The more diligent you are at managing your working capital, specifically your accounts payable and accounts receivable, the easier it is to manage the ebbs and flows of your cash flow.
Accounts payable are current liabilities less than one year old. And, more practicably, they represent your normal monthly operating expenses which get invoiced to you monthly. One way to stretch your cash resources as a startup, is to stretch out the timing on when you actually pay your monthly bills. Most bills get invoiced with 30-day due dates. But, stretching those payments to 45-60 days can give you an extra 15-30 days of time to allow cash from revenues or other sources (e.g., financing) to materialize before having to go cash out of pocket.
That said, the longer you stretch out the timing on paying your bills, the higher odds you piss off your vendors, where they may want to drop you or implement prepayment terms to continue the relationship.
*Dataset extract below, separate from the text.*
Simulation summary

At the r2SCAN with HSE06's shift level, amorphous Sn₀.₆₄In₀.₂₉Mg₀.₀₇O₁.₇₈₅ (remark: a learned potential made the glass) shows a refractive index n at λ = 633 nm of 2.079. According to r2SCAN+rVV10, amorphous Si₀.₇₈B₀.₂₂O₁.₈₉ (remark: a learned potential made the glass) has a density of 2.144 g/cm³, a Young's modulus (Y) of 54.5 GPa, an average cation coordination of 3.77, an average bond distance of 1.575 Å and a formation energy per atom of -2.88 eV per atom. At the r2SCAN with HSE06's shift level, amorphous Al55Ti45 oxide (remark: a learned potential made the glass) shows a calculated Tauc optical gap of 4.20 eV and a refractive index n at λ = 633 nm of 2.061. At the r2SCAN+rVV10 level, amorphous Al₀.₆₁Mg₀.₃₉OxNy (N/(N+O) = 0.47) (remark: a learned potential made the glass) shows a density of 2.956 g/cm³, a Young's modulus (Y) of 163 GPa, an average cation coordination of 4.24, an average bond distance of 1.939 Å and a formation energy per atom of -2.16 eV per atom. At the r2SCAN with HSE06's shift level, amorphous Ge₁₃Se₃₂Te₅₅ (remark: a learned potential made the glass; this method failed a lab check: Tauc gap, between like materials) shows a calculated Tauc optical gap of 0.799 eV. At the r2SCAN level, amorphous B₂₃Co₄₄Fe₃₃ (remark: a learned potential made the glass) shows a density of 7.842 g/cm³, an average coordination number of 12.2, an average bond distance of 2.420 Å and a formation energy per atom of -0.00718 eV per atom. According to r2SCAN, amorphous Si₀.₉₅H₀.₀₅ (2.312 g/cm3) (remark: a learned potential made the glass) has a static dielectric constant of 16.6. At the r2SCAN level, amorphous Hf₀.₆₅Y₀.₃₅O₁.₈₂₅ (remark: a learned potential made the glass) shows a static dielectric constant of 18.6. At the r2SCAN+rVV10 level, amorphous Si19Ge11Sb8Te62 (remark: a learned potential made the glass) shows a density of 4.869 g/cm³, a Young's modulus (Y) of 18.3 GPa, an average coordination number of 2.70, an average bond distance of 2.623 Å and a formation energy per atom of 0.0224 eV per atom. At the r2SCAN level, amorphous Co56B26Si9Y9 (remark: a learned potential made the glass) shows a density of 6.983 g/cm³, an average coordination number of 11.2, an average bond distance of 2.457 Å and a formation energy per atom of -0.158 eV per atom. According to r2SCAN with HSE06's shift, amorphous Si₀.₇₈H₀.₂₂ (2.319 g/cm3) (remark: a learned potential made the glass; this method failed a lab check: refractive index) has a refractive index n at λ = 633 nm of 4.103. According to r2SCAN with HSE06's shift, amorphous Sn₀.₅₆Si₀.₂₃In₀.₂₁O₁.₈₉₅ (remark: a learned potential made the glass) has a calculated Tauc optical gap of 2.80 eV and a refractive index n at λ = 633 nm of 1.937. According to r2SCAN, amorphous As₉Ge₂₅Se₆₆ (remark: a learned potential made the glass) has a static dielectric constant of 9.34. According to r2SCAN, amorphous Si₀.₆₃H₀.₃₇ (2.173 g/cm3) (remark: a learned potential made the glass) has a static dielectric constant of 12.1. According to r2SCAN with HSE06's shift, amorphous As₁₉Se₈₁ (remark: a learned potential made the glass) has a refractive index n at λ = 1550 nm of 2.748. According to r2SCAN, amorphous Al₀.₆₇Ta₀.₃₃O₁.₈₃ (remark: a learned potential made the glass) has a static dielectric constant of 10.5. At the r2SCAN with HSE06's shift level, amorphous As₁₁Ge₃₇Se₂₅Te₂₇ (remark: a learned potential made the glass; this method failed a lab check: Tauc gap, between like materials) shows a calculated Tauc optical gap of 0.791 eV. According to HSE06, amorphous Si₀.₆₁Mg₀.₃₉O₁.₆₁ (remark: a learned potential made the glass) has a calculated Eg including tail states of 5.58 eV. According to r2SCAN, amorphous Ta₀.₇₇Y₀.₂₃O₂.₂₇ (remark: a learned potential made the glass) has a static dielectric constant of 18.9. According to r2SCAN with HSE06's shift, amorphous As₁₁Ge₁₅S₁₉Se₅₅ (remark: a learned potential made the glass) has a refractive index n at λ = 1550 nm of 2.422. At the r2SCAN with HSE06's shift level, amorphous B₀.₄₄Si₀.₄₂Zr₀.₁₄O₁.₇₈ (remark: a learned potential made the glass) shows a calculated Tauc optical gap of 6.26 eV and a refractive index n at λ = 633 nm of 1.578. At the r2SCAN level, amorphous Ga48Zn23In22Sn7 oxide (remark: a learned potential made the glass) shows a static dielectric constant of 13.4. According to r2SCAN with HSE06's shift, amorphous B66Si19Al15 oxide (remark: a learned potential made the glass) has a calculated Tauc optical gap of 7.56 eV and a refractive index n at λ = 633 nm of 1.477. According to r2SCAN+rVV10, amorphous Si₀.₇₉H₀.₁₅N₀.₀₆ (2.151 g/cm3) (remark: a learned potential made the glass) has a Young's modulus (Y) of 92.4 GPa, an average coordination number of 3.91, an average bond distance of 2.296 Å, a formation energy per atom of 0.142 eV per atom and a pressure P of -0.20 GPa.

In addition, late payments by you also increase the odds such late payments get reported to business services like Dun & Bradstreet (D&B) or the Better Business Bureau (BBB). So, you don't want to use any long term techniques that would impact your public facing business credit ratings or corporate image. So, only use these techniques when you have no other choice.
Accounts receivable are current assets less than one year old. And, more practicably, they represent your normal monthly revenues which you invoice monthly. So, the keys here are: (i) make sure you are invoicing your customers on the first date of each month, to get the collections clock started sooner than later; and (ii) make sure you have a process each month to follow up with late paying customers, to collect your cash sooner than later (e.g., monthly aging reports, controller who tracks down late payments). The longer you take to invoice clients and the longer you take to collect late paying receivables, the more cash strains you are putting on your business.
And, manage your customers accordingly. If you find yourself with consistently late paying customers, change the terms of doing business with them (e.g., to prepay only). Or, an effective tactic is to shut off your services, until such late paying customer becomes current with paying your bills. When all else fails, after months of delays in collecting payments, you may have no choice but to terminate the relationship with that customer, report them to D&B and the BBB and turn over your materially past-due receivable to a collection agency. So, keep a budget for bad debts expense based on the credit of your customers, and what percent of your receivables they represent.
Don't get so bogged down with the running of your startup, that you forget to manage the timing of bills you need to pay and the timing of receivables you need to collect. It can make a material difference to your cash flow, and can more easily get you through the tough times.